As a nation, we are in a state of perpetual outrage by the corruption and criminality of our politicians.

Corruption crusader Arvind Kejrival called them “rapists, murderers and looters.” He also alleged that 163 members of the Indian parliament have charges of heinous offences against them. In the recent elections to the UP assembly, about 35 percent of the candidates, irrespective of their parties, had criminal cases against them.

Notwithstanding Team Anna’s anti-politicians campaign, it’s more or less taken for granted that corruption and crime are wired into Indian politics.

But a real danger that goes rather unnoticed is the heady cocktail of criminality and misuse of power of some politicians that target women. The death of two women; Fiza Mohammed/Anuradha Bali in Chandigarh and Geetika Sharma in Delhi; both allegedly suicides; is yet another evidence of the combined venom of immorality and criminality of some of our politicians.

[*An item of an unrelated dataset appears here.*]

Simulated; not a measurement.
{"formula": "PaSnI6", "space_group": "C2/m", "property": "magnetic ground state among collinear orders", "method": {"name": "r²SCAN+rVV10", "program": "dft", "known_error": "On compounds of Ce, Yb and the actinides in our tests, it told rightly whether a magnet has a net moment or is an antiferromagnet in 29 of 41, and gave moments to 30 of 43 that have no magnetic order. Its competing phases and elements may have used any of our builds. Put on one zero, their energies agreed within 0.13 meV per atom in nine of ten, but about one magnetic run in fifty ended in another state."}, "notes": ["The moments are spins alone, and a site's is that within a sphere whose radius is about 0.4 of its atom's shortest bond.", "The values with spin–orbit coupling rest on a further run, with no atom moved and the spins started along c. All the others leave it out.", "Few compounds of Pa have been made, so a missing competing phase is likelier than usual.", "A partly filled 5f shell has several states in r²SCAN, and a calculation can end in one that is up to 0.1 eV per atom above the lowest, with another gap and another ranking of the magnetic orders.", "The moments on protactinium are the spins alone, without the orbital moment, which opposes the spin and is usually as large or larger. The real moments on protactinium, and their order, may be quite different, or they may vanish.", "r²SCAN puts the filled 5f levels of protactinium too high and the empty ones too low, so the real gap may be much wider than r²SCAN's, as it was by 1.5 to 2 eV in our tests of three dioxides.", "With spin–orbit coupling a gap in r²SCAN+rVV10 is usually too narrow, so it needn't be nearer the real one than the gap without."], "caution": "Some of these results are doubtful; see the notes after them.", "values": {"magnetic_order": "antiferromagnetic", "kind_of_order_is_decided_in_this_method": true, "net_moment_μB_per_formula_unit": 0.0, "site_moments_μB": {"Pa": [1.04, -1.04]}, "with_spin_orbit": {"sizes_of_spin_moments_μB": {"Pa": 0.96}}, "without_it_on_the_same_k_points": {"sizes_of_spin_moments_μB": {"Pa": 1.04}}, "list_of_orders": [{"order": "the ground state's order (spins opposed in none of the Pa–Pa pairs at 7.42 Å and all at 7.60 Å)", "energy_meV_per_magnetic_atom": -0.8}, {"order": "spins opposed in half of the Pa–Pa pairs at 7.42 Å and none at 7.60 Å", "energy_meV_per_magnetic_atom": -0.8}, {"order": "spins opposed in all of the Pa–Pa pairs at 7.42 Å and all at 7.60 Å", "energy_meV_per_magnetic_atom": -0.7}, {"order": "parallel spins", "energy_meV_per_magnetic_atom": 0}]}, "structure": {"cell": {"a": 7.63, "b": 12.74, "c": 7.602, "beta": 108.06}, "sites": [["Pa", "2a", 0, 0, 0], ["Sn", "2d", 0, 0.5, 0.5], ["I", "4i", 0.2493, 0, 0.7611], ["I", "8j", 0.2383, 0.1676, 0.2458]], "relaxed_in": "r²SCAN+rVV10", "starting_structure": "a calculated one from the Alexandria database"}, "ground_state": {"method": "r²SCAN+rVV10", "program": "dft", "energy_above_hull_meV_per_atom": 11}, "notes_on_the_results": {"notes": ["By their coarse meshes of k-points, the list's energies can be several meV off.", "Spins are parallel out to 7.42 Å, and opposed in all of the Pa–Pa pairs at 7.60 Å and in none at 7.63 Å. The spins form alternating (001) layers, 7.2 Å apart. With its spins parallel, the net moment is 1.00 μB per formula unit, which counts the spin outside the spheres too. The spins lie 7.4 Å or more apart and hardly couple, so they would be paramagnetic at all but the lowest temperatures.", "This is the lowest state found from 11 collinear starts. The list's distances and energies, per Pa, are from rougher runs with fewer k-points, on the structure relaxed from parallel spins. With the full k-points, and relaxed only where that promised a gain, this state lies 0.5 meV per Pa below parallel spins. Relaxing this order promised next to no gain, so its structure is the one to which the parallel start relaxed. The list leaves out further states, from 0.0 up."]}}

One was in her forties while the other, at 23, had just begun her adult life.

We should be worried because it is a plot against women that is repeated with impunity.

A story of authority and power playing out as obsession with the women they set their eyes on. It is not just the immorality of their public office, but their blatant misuse of power that ultimately hurts women and ruins their lives. Some victims are plain vulnerable and have stars in their eyes, while some are ambitious; but either way, the dalliance with politicians tends to end in a fatal mess.

We haven’t done a survey or a detailed analysis; but a qualitative reading will surface several recent cases of “fatal attractions” that involved politicians. The pattern is strikingly similar: the politician sets his eyes on a woman, who is either unsuspecting or aware of the perks that he can get her in the form of plum jobs, contracts or gifts plus all that happens in the realm of obsessive behaviour. In almost all cases, the politician is in his forties or fifties and has a family, and the victim always remains the other woman.

A file photo of Fiza alias Anuradha Bali, the estranged wife of Haryana politician Chander Mohan. PTI

At some stage, the relationship sours for some common reasons: one, the obsessive phase dies down and the man loses interest; two, he gets more obsessive; three, the woman gets pregnant; or four; she gets a bit demanding.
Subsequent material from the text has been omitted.